Here I used the polar equation $r=2\sin\phi$ for the circular boundary of $D$. In the figure there are lines for constant values of $\phi$. You see that along such a ray, originating from the origin and pointing at the direction $\phi$, the distance from the origin grows from $r=0$ to $r=2\sin\phi$. You also see that the directions of those rays vary in the range $0\le\phi\le\pi/2$. Therefore the integral that you need to calculate is $$ I=\int_{\phi=0}^{\pi/2}\int_{r=0}^{2\sin\phi}r^2\cdot r\,dr\,d\phi. $$

If you want to the integration using cartesian coordinates, then it is natural to observe that $x$ ranges over the interval $[0,1]$. Then you need to keep in mind that for a given value of $x$, the range of values for $y$ is from $1-\sqrt{1-x^2}$ (=the lower boundary of $D$) to $1+\sqrt{1-x^2}$ (=the upper boundary of $D$). Thus $$ I=\int_{x=0}^1\int_{y=1-\sqrt{1-x^2}}^{1+\sqrt{1-x^2}}(x^2+y^2)\,dy\,dx. $$

It is a useful exercise to check that you get the same value for this integral whichever way you do it.

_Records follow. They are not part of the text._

cubic Ra2NiCl6 (Fm-3m, No. 225) by r²SCAN+U+rVV10 -> average Bader charge of Ra 1.67 e, average Bader charge of Ni 1.14 e, average Bader charge of Cl -0.75 e
LaRh (P63/mmc) by r2SCAN -> average Bader charge of La 1.31 e, average Bader charge of Rh -1.31 e
tetragonal RhIrPt (I4mm, No. 107) by r2SCAN -> average Bader charge of Rh 0.15 e, average Bader charge of Ir 0.03 e, average Bader charge of Pt -0.18 e
C10H8N8 (P-1) by r²SCAN+rVV10 -> average Bader charge of C 0.65 e, average Bader charge of H 0.20 e, average Bader charge of N -1.02 e
orthorhombic Ag2Ga10Sn (Fmmm, No. 69) by r2SCAN -> average Bader charge of Ag -0.22 e, average Bader charge of Ga 0.03 e, average Bader charge of Sn 0.16 e
Ca3Pt7Zn2 (R-3m) by r2SCAN -> average Bader charge of Ca 1.45 e, average Bader charge of Pt -0.75 e, average Bader charge of Zn 0.45 e
trigonal Al2TeO6 (P321, No. 150) by r2SCAN -> average Bader charge of Al 2.60 e, average Bader charge of Te 3.50 e, average Bader charge of O -1.45 e
orthorhombic Tl5Nb2S4Cl9 (Immm, No. 71) by r²SCAN+rVV10 -> average Bader charge of Tl 0.76 e, average Bader charge of Nb 1.89 e, average Bader charge of S -0.38 e, average Bader charge of Cl -0.67 e
tetragonal Hf2ZrTaN (P4/mmm, No. 123) by r2SCAN -> average Bader charge of Hf 1.12 e, average Bader charge of Zr 1.21 e, average Bader charge of Ta -1.43 e, average Bader charge of N -2.03 e
triclinic CdB3O3(OH)5·H2O (P-1, No. 2) by r²SCAN+rVV10 -> average Bader charge of Cd 1.44 e, average Bader charge of H 0.63 e, average Bader charge of B 2.43 e, average Bader charge of O -1.46 e
orthorhombic Y3Ir2Ga7 (Cmmm, No. 65) by r2SCAN -> average Bader charge of Y 1.69 e, average Bader charge of Ir -1.73 e, average Bader charge of Ga -0.23 e
cubic SrOs4Sb12 (Im-3, No. 204) by r2SCAN -> average Bader charge of Sr 1.44 e, average Bader charge of Os -0.70 e, average Bader charge of Sb 0.11 e
rhombohedral Ni3PdO6 (R3, No. 146) by r²SCAN+U -> average Bader charge of Ni 1.43 e, average Bader charge of Pd 1.50 e, average Bader charge of O -0.97 e
trigonal Cs3Ag2PbCl9 (P-3m1, No. 164) by r²SCAN+rVV10 -> average Bader charge of Cs 0.88 e, average Bader charge of Ag 0.79 e, average Bader charge of Pb 1.43 e, average Bader charge of Cl -0.63 e
rhombohedral barium hexafluoronickelate(IV) (R-3m, No. 166) by r²SCAN+U -> average Bader charge of Ba 1.79 e, average Bader charge of Ni 1.89 e, average Bader charge of F -0.61 e
RbNiRhBr6 (P312) by r²SCAN+U+rVV10 -> average Bader charge of Rb 0.87 e, average Bader charge of Ni 1.02 e, average Bader charge of Rh 0.74 e, average Bader charge of Br -0.44 e
monoclinic AgS2IO8 (C2/m, No. 12) by r²SCAN+rVV10 -> average Bader charge of Ag 0.80 e, average Bader charge of S 4.00 e, average Bader charge of I 1.74 e, average Bader charge of O -1.32 e
orthorhombic SrPd2In3 (Cmcm, No. 63) by r2SCAN -> average Bader charge of Sr 1.36 e, average Bader charge of Pd -0.80 e, average Bader charge of In 0.08 e
monoclinic Zn3TeS2 (Cc, No. 9) by r2SCAN -> average Bader charge of Zn 0.85 e, average Bader charge of Te -0.62 e, average Bader charge of S -0.96 e
tetragonal V2WRu3 (P4/mmm, No. 123) by r2SCAN -> average Bader charge of V 1.13 e, average Bader charge of W 0.59 e, average Bader charge of Ru -0.95 e
cubic VCoCuAl (F-43m, No. 216) by r2SCAN -> average Bader charge of V 0.99 e, average Bader charge of Co -1.59 e, average Bader charge of Cu -1.10 e, average Bader charge of Al 1.70 e
orthorhombic Ni8Ga2B (Immm, No. 71) by r2SCAN -> average Bader charge of Ni -0.08 e, average Bader charge of Ga 0.39 e, average Bader charge of B -0.13 e
Zr6As2O (C2/m) by r2SCAN -> average Bader charge of Zr 0.88 e, average Bader charge of As -1.88 e, average Bader charge of O -1.48 e
tetragonal RhPt6Al (P4/mmm, No. 123) by r2SCAN -> average Bader charge of Rh 0.31 e, average Bader charge of Pt -0.42 e, average Bader charge of Al 2.20 e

Calculated properties

[r2SCAN+rVV10] clean W(110), reaction Si2Cl6 → Si(SiCl3)Cl2* + Cl* at a full inhibitor layer of (dimethylamino)trimethylsilane (bound by SiMe3(NMe2) → SiC5H14N* + ½ H2; 2.0 per nm²), less one molecule per cell,, surface cell area 1.48 nm² (remark: not checked against measurements; an unconfirmed saddle; other bonds change too): transition-state energy referenced to the reactants at infinite separation = -4.23 eV, shift of the transition-state energy by the inhibitor, inhibited less uninhibited surface, each at its best site = -3.48 eV
[DFT (r2SCAN)] Ti [No. 194], Cu in solid solution (remark: this method missed its lab check): activation energy for interstitial diffusion at equilibrium, referenced to the most stable site = 2.02 eV
[HSE06 on r2SCAN+rVV10 geometries] Er-doped wurtzite GaN with Er on 50% of cation sites, no applied stress, one SQS realization with cell contents Ga24Er24N48 (remark: this method missed its lab check; 4f levels left out): theoretical band gap Eg (counting any defect levels) = 3.0 eV
[LAK ΔSCF on r2SCAN geometries] amorphous InGaZnO4, Ga atom (neighbours O at 1.80, 1.86 and 1.87 Å; H at 1.60 Å; nearest metal In at 2.95 Å; 1.6 Å from the defect) at interstitial H (charge -1; as H on metal; nearest metals Ga at 1.6 Å, Zn at 1.8 Å, Zn at 2.9 Å, Zn at 3.2 Å and Zn at 3.3 Å) (remark: not checked against measurements; a learned potential made the glass; the structure isn't a minimum in HSE06; usually not the lowest form at this charge; without the cell's charged background, about 0.2 eV higher per unit of positive charge): ΔBE(Ga 2p) relative to the Ga mean in the defect-free film = -0.05 eV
Calculated properties

Crystal, Space group, Case, Functional, Remark, Result
GeCl, No. 166, -, HSE06 hybrid DFT, -, calculated VBM–CBM gap 0.97 eV
ScGeTe₄, No. 36, (021) surface plane, r²SCAN+D4, -, γ_surf 0.21 J/m2
In₄RhCa, No. 51, -, G₀W₀@r²SCAN, -, G0W0 quasiparticle lifetime of electrons 2 eV above the Fermi level 14.0 fs; G0W0 electron inelastic mean free path at 2 eV 7.9 nm; G0W0 electron inelastic mean free path at 5 eV 1.0 nm; hot-hole lifetime at 2 eV (G0W0) 8.9 fs; hole IMFP at 2 eV (G0W0) 2.0 nm
Ga₄ZnCu, No. 51, -, r2SCAN meta-GGA, -, net magnetic moment μ 0.00 μ_B/atom
nordenskiöldine (CaSnB₂O₆), -, -, HSE06 hybrid DFT, without LO-TO splitting, highest optical phonon frequency at Γ 1261 cm^-1
Ga₄Ti₂Zr, No. 139, -, r2SCAN meta-GGA, -, bulk modulus B_0 124 GPa
CdMgSi₂As₄, No. 82, "temperature: 300, mass of: Si, mass: 72.6", "Boltzmann equation in r²SCAN, with Si's mass set to 72.6", -, "share of κ_lat due to interband phonon tunnelling at room temperature (r2SCAN, Boltzmann equation, mass substitution on one element) 0.84 %; r2SCAN BTE 4ph share of heat-carrying phonon scattering at room temperature with mass substitution on one element 9.9 %; phonon mean free path at 50% cumulative lattice thermal conductivity at room temperature (BTE, r2SCAN, one element's mass changed) 220.8 nm; κ_L along a at room temperature (BTE, r2SCAN, one element's mass modified) 9.56 W m-1 K-1; b-axis lattice thermal conductivity at room temperature (BTE, r2SCAN) with the atomic mass of one element changed 9.56 W m-1 K-1; κ_ph ∥ c (300 K, phonon BTE, DFT-r2SCAN, modified mass for one element) 9.01 W m-1 K-1"
PbGeTe2, Pm, -, r²SCAN+rVV10, -, "lattice thermal conductivity κ_a at room temperature from r2SCAN BTE calculations 1.60 W m-1 K-1; κ_L along b at room temperature (r2SCAN, phonon BTE) 2.25 W m-1 K-1; lattice thermal conductivity κ_L in the c direction at room temperature from the phonon BTE with the r2SCAN functional 1.38 W m-1 K-1; phonon mean-free-path at a normalised accumulated thermal conductivity of 0.5 at room temperature (Peierls–Boltzmann equation, r²SCAN) 10.8 nm; isotopically pure average lattice thermal conductivity at room temperature (r2SCAN, BTE) 1.76 W m-1 K-1; r2SCAN BTE 4ph share of heat-carrying phonon scattering at room temperature 12.9 %"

The general phenomenon that you ABSOLUTELY must learn here is that the boundaries for the inner integral (the integration that you do first) may, and usually will, depend on the variable of the outer integration. The boundaries of the outer integral OTOH must be constants.

If you mistakenly do the polar integral with boundaries $-\pi/2\le\phi\le\pi/2$, $0\le r\le 2$, you will be integrating over a much larger semicircle, namely the half $x\ge0$ of the disk $x^2+y^2\le 4$. Below is a figure showing this larger area with the correct region $D$ on top of it.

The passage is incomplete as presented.